Baker v. City of Detroit

166 Mich. 597 | Mich. | 1911

Lead Opinion

McAlvay, J.

This suit was brought by plaintiff against defendant to recover damages by reason of personal injuries claimed to have been caused by the negligence of defendant. The facts are that plaintiff, who resided at 121 Alfred street, at the corner of Brush street, in Detroit, on January 26,1909, in company with another woman, was walking along the sidewalk on the north side of Alfred street, going east toward Brush street, to take a Beaubien street car. It was between 7 and 8 o’clock in the evening, and dark. There was a light on the corner of Alfred and Brush streets. Plaintiff was walking on the inside of the walk and claims that she caught her foot under an obstruction in the walk which caused her to fall heavily upon her hand, injuring it and her arm severely. She did not know what it was she *599tripped on. Her fall occurred between Nos. 129 and 135 Alfred street. Her brother, who lived near, was told that she was hurt and went to her house to see her, and then went out to see what it was she had fallen over. The only thing he discovered in the sidewalk was an iron water shut-off, being the usual iron circular box with an iron cover used hy the defendant over a water cut-off on the city pipes. The case was submitted to the jury upon the evidence introduced by both parties, under the charge of the court, and a verdict of no cause of action was returned in favor of defendant. Plaintiff made a motion for a new trial which was denied, and a judgment was later entered upon the verdict. Errors are assigned by plaintiff upon certain portions of the charge of the court, the admission of certain evidence, and the refusal to grant a new trial. The disputed question upon the trial was whether, by reason of the water cut-off, which plaintiff claimed caught her foot and caused her fall, this sidewalk was not in a condition of repair reasonably safe for public travel.

Error is assigned to the following portion of the charge of the court in submitting this question to the jury:

“ In this State our Supreme Court in construing this statute in more than one case has held that unless the obstruction complained of exists two inches in height or depression (in this case it is height), that unless it exists to that amount, the sidewalk is in a condition of repair reasonably safe and fit for travel.
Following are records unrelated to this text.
Simulation summary

Experiment gives unstrained SrTiO3 (perovskite, Pm-3m) a band gap of 3.3 eV. HSE06 predicts that cubic SrTiO₃ (Pm3̄m) (+2.4% biaxial strain in (111), no Poisson relaxation) has a theoretical Eg of 3.15 eV.
HSE06 gives CuCoSe₂ (P4̄m2) (remark: not the ground state) a magnetic moment per atom of 0.67 μ_B/atom.
M06-SX gives VRh3 (Pm-3m) (+2.4% biaxial strain in the (111) plane) a density of states within about 0.2 eV of the Fermi energy of 0.319 states/eV per atom and a mean magnitude of the group velocity on the Fermi surface of 8.803 10⁵ m/s.
GFN1-xTB (tight binding) predicts that Si₂CN₄ (Aea2) (-0.5% strain applied along the [010] axis) has a me* of 1.62 m_e.
GGA-PBEsol gives Pt₃Si₄ (C2/m) a lattice parameter a of 6.645 Å, a unit-cell parameter b of 3.851 Å, a lattice parameter c of 8.949 Å, a density of 10.45 g/cm^3, an avg. NN distance rNN of 2.449 Å and a conventional-cell β of 104.6 deg.
r²SCAN predicts that Pt₃AgZn₂ (P4/mmm) has a density of states within about 0.2 eV of the Fermi energy of 0.274 states/eV per atom.
mBJ gives ordered Cd₀.₂Hg₀.₂Zn₀.₆Se (Imm2) ((001) biaxial strain, ε = +1%) a hole effective mass (harmonic mean over directions) of 0.400 m_e.
GGA-PBEsol predicts that Cd₂Zn₄S₅Se (P3m1) has a volume of 21.5 A^3/atom.
SevenNet-0 (machine-learned potential) predicts that Pd₈AgAu (P2/m) has a formation energy from the elements of -0.02 eV atom⁻¹.
SCAN gives HfSnS2Te2 (Imma) a density of states within about 0.4 eV of the Fermi energy of 0.279 states/eV per atom.
HSE06+D3(BJ) predicts that CrIrTe (Cmcm) (at 2 GPa) has a theoretical Eg of 0.00 eV.
LDA predicts that Fe₆GaTl (P4/mmm) (+1.5% biaxial strain in (001), no Poisson relaxation) has a ΔE vs. the undeformed cell of 6.649 meV/atom and an average in-plane normal stress (+ tensile, − compressive) of 5.796 GPa.
vdW-DF2 predicts that CrMn₂Ir₃ (Amm2) (using the CrIr₃Ru₂ cell parameters) (remark: doubtful) has a density of states within about 0.2 eV of the Fermi energy of 1.146 states/eV per atom, a spin polarization near the Fermi level of 1.16 % and a largest local spin magnetic moment μ_spin of 1.356 μ_B.
GGA-PBEsol gives MoSi2-type Cr₂Al (+1% strain applied along the [100] axis) a volume of 12.3 A^3/atom.
r2SCAN+rVV10 predicts that ScBiS₃ (R3c) has a me* of 0.75 m_e.
GGA-PBEsol gives CaAuMg₃ (I4mm) a lowest ω_opt(Γ) (< 0 if imaginary) of 96.49 1/cm.
SG4 gives Pb₅SnSe₆ (P3̄m1) (+3% strain applied along the [0001] axis) a volume of 28.0 A^3/atom.
r²SCAN gives BeHg₃SeTe₃ (Amm2) (external pressure of 3 GPa) an energy at which optical absorption first reaches 10 per micrometre of 1.840 eV, a reflectance (589 nm) of 36.53 %, a n at 589 nm of 3.789, a k (589 nm) of 0.971, a n at 193 nm of 1.889 and a k (193 nm) of 2.078.
MACE-MPA-0 (machine-learned potential) predicts that ordered Hf₁.₅Zr₀.₅SiTe (P3m1) has an incompressibility of 95 GPa.
r²SCAN gives CrAl4 (I4/m) (spins alternating (001) planes) a density of states within about 0.4 eV of the Fermi energy of 0.418 states/eV per atom, a largest local spin magnetic moment μ_spin of 2.908 μ_B and an energy referenced to the state obtained from a ferromagnetic (FM) initial guess of -119.1 meV per Cr atom.
mTASK gives Pb₃CdSSe₃ (Imm2) (+2% [100] uniaxial strain, lateral dimensions fixed) a me* of 0.36 m_e.
SOGGA11 gives paramontroseite VO₂ a density of states within about 0.4 eV of the Fermi energy of 0.583 states/eV per atom, a spin polarization near the Fermi level of 79.01 % and a largest local spin magnetic moment μ_spin of 0.982 μ_B.
HSE06 gives Mg₃Cd₂ZnSe₆ (P3m1) a me* of 0.17 m_e.
TM predicts that ordered Sn₀.₅Ge₀.₄₃₇₅Si₀.₀₆₂₅ (P3m1) has a density of states within about 0.4 eV of the Fermi energy of 0.145 states/eV per atom.
rev-vdW-DF2 gives Al₃PAsSb (P3m1) (remark: doubtful) a me* of 0.14 m_e.
r²SCAN predicts that Pb₃Si₁₃ (R3m) (external pressure of 4 GPa) has a theoretical Eg of 0.00 eV.
SevenNet-0 (machine-learned potential) gives Hf₂Si (P6̄2m) a ΘD (elastic) of 239.9 K.
PBEsol+SOC gives Cs₂MnBr₄ (I4/mmm) (remark: not the ground state) a largest local spin magnetic moment μ_spin of 4.433 μ_B and a max. abs. orbital moment on a single atom of 0.008 μ_B.
LDA predicts that ordered Sr₀.₅Ca₀.₅Bi₂O₄ (Cm) (remark: doubtful: it includes the strain energy of another functional's geometry) has a formation energy from the elements of -1.98 eV atom⁻¹.
PET-OMat-S (machine-learned potential) gives Lu5Cu4Al (P4/mmm) an incompressibility of 75 GPa.
vdW-DF-cx predicts that cristobalite-type GeO₂ (P4₁2₁2) has a me* of 0.47 m_e.
GGA-PBEsol gives Zr₈NiRuGa₂ (P422) a formation energy from the elements of -0.41 eV atom⁻¹.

DFT results

At the CAM-B3LYP+SOC level, Na2GeTeO6 (R-3, no. 148) shows a second-order elastic constant C33 of 332.3 GPa, a second-order elastic constant C44 of 71.29 GPa, a polycrystalline Poisson's ratio ν (Hill average) of 0.280, a longitudinal sound velocity v_l (polycrystalline) of 7.569 km/s, a shear sound speed (polycrystalline) of 4.183 km/s and a Debye temperature derived from elastic moduli of 637.9 K.
At the DFT (PBEsol) level, RuCuNiAl3 intermetallic (P3m1, no. 156) shows a second-order elastic constant C33 of 324.5 GPa, a second-order elastic constant C44 of 38.30 GPa, a direction-averaged ω_p of 5.333 eV, an in-plane Drude plasma frequency of 5.330 eV, a ħω_p,c of 5.340 eV and a direction-averaged ρλ of 9.511 10⁻¹⁶ Ω m².
According to DFT (PBEsol), hafnium iridium boride (HfIr2B2) (I4/mmm, no. 139) has a second-order elastic constant C33 of 476.6 GPa, a second-order elastic constant C44 of 159.2 GPa, a polycrystalline Poisson's ratio ν (Hill average) of 0.270, a longitudinal sound velocity v_l (polycrystalline) of 5.596 km/s, a shear sound speed (polycrystalline) of 3.140 km/s and a Debye temperature derived from elastic moduli of 452.5 K.
At the DFT (PBEsol) level, calcium ruthenium antimonide (CaRu2Sb2) (I4/mmm, no. 139) shows a second-order elastic constant C33 of 154.9 GPa, a second-order elastic constant C44 of 28.69 GPa, a direction-averaged ω_p of 3.584 eV, an in-plane Drude plasma frequency of 3.153 eV, a ħω_p,c of 4.318 eV and a direction-averaged ρλ of 21.30 10⁻¹⁶ Ω m².
At the hybrid DFT (HSE06) level, scandium copper silicide (ScCuSi) (P63/mmc, no. 194) shows a second-order elastic constant C33 of 127.9 GPa, a second-order elastic constant C44 of 75.54 GPa, a polycrystalline Poisson's ratio ν (Hill average) of 0.221, a longitudinal sound velocity v_l (polycrystalline) of 6.636 km/s, a shear sound speed (polycrystalline) of 3.970 km/s and a Debye temperature derived from elastic moduli of 518.9 K.
At the DFT (PBEsol) level, Sr2PtNi3 intermetallic (R-3m, no. 166) shows a second-order elastic constant C33 of 168.4 GPa, a second-order elastic constant C44 of 41.84 GPa, a polycrystalline Poisson's ratio ν (Hill average) of 0.319, a longitudinal sound velocity v_l (polycrystalline) of 4.190 km/s, a shear sound speed (polycrystalline) of 2.161 km/s and a Debye temperature derived from elastic moduli of 280.4 K.
According to DFT (PBEsol), manganese aluminum silicide (MnAl2Si) (P63/mmc, no. 194) has a second-order elastic constant C33 of 254.3 GPa, a second-order elastic constant C44 of 85.26 GPa, a polycrystalline Poisson's ratio ν (Hill average) of 0.251, a longitudinal sound velocity v_l (polycrystalline) of 7.980 km/s, a shear sound speed (polycrystalline) of 4.601 km/s and a Debye temperature derived from elastic moduli of 638.1 K.
At the DFT (PBEsol) level, Hf2GaAl3 intermetallic (R-3m, no. 166) shows a second-order elastic constant C33 of 251.5 GPa, a second-order elastic constant C44 of 97.77 GPa, a polycrystalline Poisson's ratio ν (Hill average) of 0.196, a longitudinal sound velocity v_l (polycrystalline) of 5.484 km/s, a shear sound speed (polycrystalline) of 3.372 km/s and a Debye temperature derived from elastic moduli of 433.4 K.
At the hybrid DFT (HSE06) level, Pt4Cu3 intermetallic (R3, no. 146) shows a second-order elastic constant C33 of 310.4 GPa, a second-order elastic constant C44 of 54.44 GPa, a polycrystalline Poisson's ratio ν (Hill average) of 0.364, a longitudinal sound velocity v_l (polycrystalline) of 4.172 km/s, a shear sound speed (polycrystalline) of 1.929 km/s and a Debye temperature derived from elastic moduli of 268.9 K.
At the hybrid DFT (HSE06) level, ZrVPb intermetallic (I4/mmm, no. 139) shows a second-order elastic constant C33 of 193.7 GPa, a second-order elastic constant C44 of 64.04 GPa and a polycrystalline Poisson's ratio ν (Hill average) of 0.330.
At the DFT (PBEsol) level, Ti2Ru3IrAl2 (P4/mmm) shows a second-order elastic constant C33 of 434.9 GPa, a second-order elastic constant C44 of 98.92 GPa, a polycrystalline Poisson's ratio ν (Hill average) of 0.281, a longitudinal sound velocity v_l (polycrystalline) of 6.354 km/s, a shear sound speed (polycrystalline) of 3.504 km/s and a Debye temperature derived from elastic moduli of 485.9 K.
At the N12 level, strontium calcium bismuth oxide (SrCaBi2O6) (R3, no. 146) shows a second-order elastic constant C33 of 105.9 GPa, a second-order elastic constant C44 of 47.73 GPa, a largest normal-mode wavenumber at the simulation cell's Brillouin-zone center of 582.4 cm^-1, an enthalpy of mixing ΔH_mix from the R3 end members CaBiO3 and SrBiO3 of -14.25 meV per atom, a polycrystalline Poisson's ratio ν (Hill average) of 0.288 and a longitudinal sound velocity v_l (polycrystalline) of 4.558 km/s.
At the DFT (PBEsol) level, yttrium hafnium nitride (Y2HfN3) (I4/mmm, no. 139) shows a second-order elastic constant C33 of 430.0 GPa, a second-order elastic constant C44 of 137.2 GPa, a direction-averaged ω_p of 5.419 eV, an in-plane Drude plasma frequency of 5.525 eV, a ħω_p,c of 5.199 eV and a direction-averaged ρλ of 15.16 10⁻¹⁶ Ω m².
According to DFT (PBEsol), calcium palladium boride (CaPd3B) (P4mm, no. 99) has a second-order elastic constant C33 of 193.4 GPa, a second-order elastic constant C44 of 8.80 GPa and a polycrystalline Poisson's ratio ν (Hill average) of 0.410.
At the DFT (PBEsol) level, Fe2NiRu5 intermetallic (I4/mmm, no. 139) shows a second-order elastic constant C33 of 473.1 GPa, a second-order elastic constant C44 of 214.1 GPa, a polycrystalline Poisson's ratio ν (Hill average) of 0.269, a longitudinal sound velocity v_l (polycrystalline) of 6.921 km/s, a shear sound speed (polycrystalline) of 3.891 km/s and a Debye temperature derived from elastic moduli of 560.0 K.
At the DFT (PBEsol) level, zirconium palladium nickel silicide (ZrPdNiSi2) (I-4m2, no. 119) shows a second-order elastic constant C33 of 294.9 GPa, a second-order elastic constant C44 of 83.89 GPa, a polycrystalline Poisson's ratio ν (Hill average) of 0.321, a longitudinal sound velocity v_l (polycrystalline) of 6.228 km/s, a shear sound speed (polycrystalline) of 3.200 km/s and a Debye temperature derived from elastic moduli of 437.7 K.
B_Ga-O_N in α-gallium(III) nitride (charge +1, atom: B with 3 N at 1.53 to 1.54 Å, part of the defect) was studied in r2SCAN, where its ground-state partial charge on boron from Bader analysis equals 2.20 e.
A B atom (in BCl; bonded to Cl, and to 2 O of the surface) of reacted BCl3 (split into BCl (on O) and 2 × Cl (on Zn)) on hydroxylated wz-ZnO(0001) (5.6 μ-OH nm⁻²) (coverage = 0.92/nm2) was studied in r2SCAN on r2SCAN+rVV10 geometries (remark: the slab has an unscreened polarization field; other products may be lower), where its initial-state Bader charge of B (no core hole) equals 2.27 e, its QTAIM charge of B in the presence of the core hole, including the hole's charge equals 1.65 e and its core-hole-induced increase in the adsorbate's Bader electron count (overestimates CT) equals 0.90.
Within r2SCAN, B_i diffusion in copper dialuminide (CuAl2) in I4/mcm (highest TS for [001] diffusion, B coordination: 4 Al + 2 Cu) is found to have a Bader charge on B of -2.31 e and a B Bader volume of 17.2 Å^3.
N_B in boron nitride (BN) in F-43m (q = 0) was studied in r2SCAN, where its average net Bader charge of 3 boron atoms at a distance of 2.9 Å from the defect centre equals 2.21 e.
A B atom (bonded to 2 Cl, and to 2 Cu of the surface) of intact adsorbed BCl2 on bare Cu(111) (coverage 1.14 per nm²) was studied in r2SCAN on r2SCAN+rVV10 geometries, where its initial-state Bader charge of B (no core hole) equals 1.11 e, its QTAIM charge of B in the presence of the core hole, including the hole's charge equals -0.06 e and its core-hole-induced increase in the adsorbate's Bader electron count (overestimates CT) equals 1.33.
A B atom (bonded to 3 Cl, and to O of the surface) of intact adsorbed BCl3 on hydroxylated α-Al2O3(0001), with 15.3 bridging OH per nm² (coverage 0.73 per nm²) was studied in r2SCAN on r2SCAN+rVV10 geometries (remark: a bond of the surface opens), where its initial-state Bader charge of B (no core hole) equals 2.13 e, its QTAIM charge of B in the presence of the core hole, including the hole's charge equals 0.95 e and its core-hole-induced increase in the adsorbate's Bader electron count (overestimates CT) equals 0.44.
B_Si-F_C in 4H-carborundum (4H polytype, charge +2, on the Si site with 4 C at 1.88 to 1.89 Å and the C site with 4 Si at 1.88 to 1.90 Å, atom: B with 3 C at 1.63 to 1.64 Å, part of the defect) was studied in r2SCAN, where its ground-state partial charge on boron from Bader analysis equals 1.82 e.
Within r2SCAN, B on Ga's site next to a vacancy of Ga in zinc-blende GaAs in F-43m (charge -3, atom: B with 4 As at 2.13 to 2.19 Å, part of the defect) is found to have a ground-state partial charge on boron from Bader analysis of 0.20 e.
B on Si's site at the stacking fault on (110) in WSi2 in I4/mmm (with a shift of 1/4[1-11]) was studied in r2SCAN, where its Bader charge on B at the site closest to the fault plane equals -0.54 e, its dNN(B), site closest to fault plane equals 2.393 Å, its Bader charge on B in the bulk-like region far from the fault equals -0.55 e, its nearest-neighbor distance of B far from the fault equals 2.376 Å and its defect relaxation volume away from the fault, in the bulk-like region equals -5.0 Å^3.
Within r2SCAN, boron trapped by the silicon vacancy in titanium disilicide (TiSi2) in Fddd (B coordinated by 3 Si and 3 Ti) is found to have a Bader charge on B of -1.79 e and a B Bader volume of 14.9 Å^3.
Interstitial B atom at a coherent twin interface on the (111) plane of platinum (Pt) in Fm-3m was studied in r2SCAN, where its Q_Bader(B), lowest-energy fault site equals 0.61 e, its shortest interatomic distance from B at its lowest-energy position in the fault equals 2.084 Å, its Bader charge on B in the bulk-like region far from the fault equals 0.65 e, its nearest-neighbor distance of B far from the fault equals 2.077 Å and its defect relaxation volume away from the fault, in the bulk-like region equals 9.2 Å^3.
A B atom (in B2H5; bonded to 4 H and B) of the adsorbed product of the step Si-H* + B2H6 → Si-B2H5* + H2 on H/Si(100)-(2×1) (1 ML, one H per dimer atom) (coverage = 0.85/nm2) was studied in r2SCAN on r2SCAN+rVV10 geometries (remark: the product may have lower forms; less sure, as electrons probably drifted into a level that the hole pulls down), where its QTAIM charge of B in the presence of the core hole, including the hole's charge equals -0.10 e and its core-hole-induced increase in the adsorbate's Bader electron count (overestimates CT) equals 0.46.
Within r2SCAN, substitutional boron on an tantalum site in a-TaN (site-averaged) (remark: a learned potential made the glass) is found to have a Bader charge of B of 1.90 e, a Bader volume of B of 3.3 Å^3, a B magmom of 0.0 μB and a nearest-neighbour distance from B of 1.45 Å.
Within r2SCAN on r2SCAN+rVV10 geometries, a B atom (in BCl2; bonded to 2 Cl, and to N of the surface) of reacted BCl3 (split into BCl2 (on N and Si) and Cl (on Si)) on bare (0001) β-Si3N4 (coverage = 0.67/nm2) (remark: the surface is metastable, as it has a lower form; other products may be lower) is found to have an initial-state Bader charge of B (no core hole) of 2.13 e.
Within r2SCAN on r2SCAN+rVV10 geometries, a B atom (bonded to 3 Cl) of gaseous boron trichloride (BCl3) (isolated gas-phase molecule) is found to have an initial-state Bader charge of B (no core hole) of 2.07 e and a QTAIM charge of B in the presence of the core hole, including the hole's charge of 0.66 e.
B_i diffusion in Ti2AlC in P63/mmc (at the highest-energy saddle point for 3D diffusion, B coordinated by 1 C and 2 Ti) was studied in r2SCAN, where its Bader charge on B equals -0.46 e and its B Bader volume equals 9.7 Å^3.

If it does exist two inches, then it is a question for the jury, in the light of all the circumstances, to ascertain and determine whether or not the sidewalk is in a condition of repair reasonably safe and fit for travel. But if the obstruction is two inches or less then there is no dereliction of duty on the part of the city.”

There is no ambiguity in the last sentence of the paragraph quoted. It is the conclusion of the statement evidently to make clear what preceded; the court saying:

“But, if the obstruction is two inches or less, then there is no dereliction of duty.”

*600We know what should precede it in order to make sense, and upon examination we find that, if one word in the first clause of the sentence next preceding the one .last quoted is changed, all ambiguity in this charge disappears. Using exceed instead of exist, the sentence reads:

“ If it does exceed two inches, then it is a question for the jury,” etc.

It is evident from the context that this is what the court intended to say. Whether the mistake was his or that of the stenographer in transcribing is immaterial. The meaning of the paragraph as printed is not obscure. The confusion in it claimed by appellant evidently was not apparent to the jury, as no explanation of its meaning was asked. The charge as given will not warrant the construction claimed.

Appellant further complains that the court was in error in charging the jury that they should be governed by fixed measurements in determining the liability of defendant. In Northrup v. City of Pontiac, 159 Mich. 250 (123 N. W. 1107), where many cases are cited, the court said:

‘ ‘A careful examination of all of them leads to the conclusion that the court has held,’as a matter of law, that an inequality of two inches or less in a sidewalk does not render it not reasonably safe for public travel.”

The trial court was following the words above quoted used by this court. That case was where plaintiff caught his toe under the flange of a grating which projected above the sidewalk If inches, and is controlling in the instant case. We find no error in the charge.

Appellant contends that the court erred in permitting the plumber and his helper to describe the condition of this water box eight weeks after the accident. No objection was made to this testimony at the time, nor was any exception taken. This court cannot consider an objection not brought to the attention of the trial court.

The judgment of the circuit court is affirmed.

Blair, Brooke, and Stone, JJ., concurred with Mc-Alvay, J.





Dissenting Opinion

Ostrander, C. J.

(dissenting). I am unable to distinguish this case and Northrup v. City of Pontiac, 159 Mich. 250 (123 N. W. 1107). But I am of opinion that the nature and character of an obstruction, whatever its height, may be considered in determining whether a way is in a condition making it reasonably safe for public travel. I think the obstruction in this case was of such a character that the negligence of the defendant became a question for the jury.

Bird and Moore, JJ., concurred with Ostrander, C. J.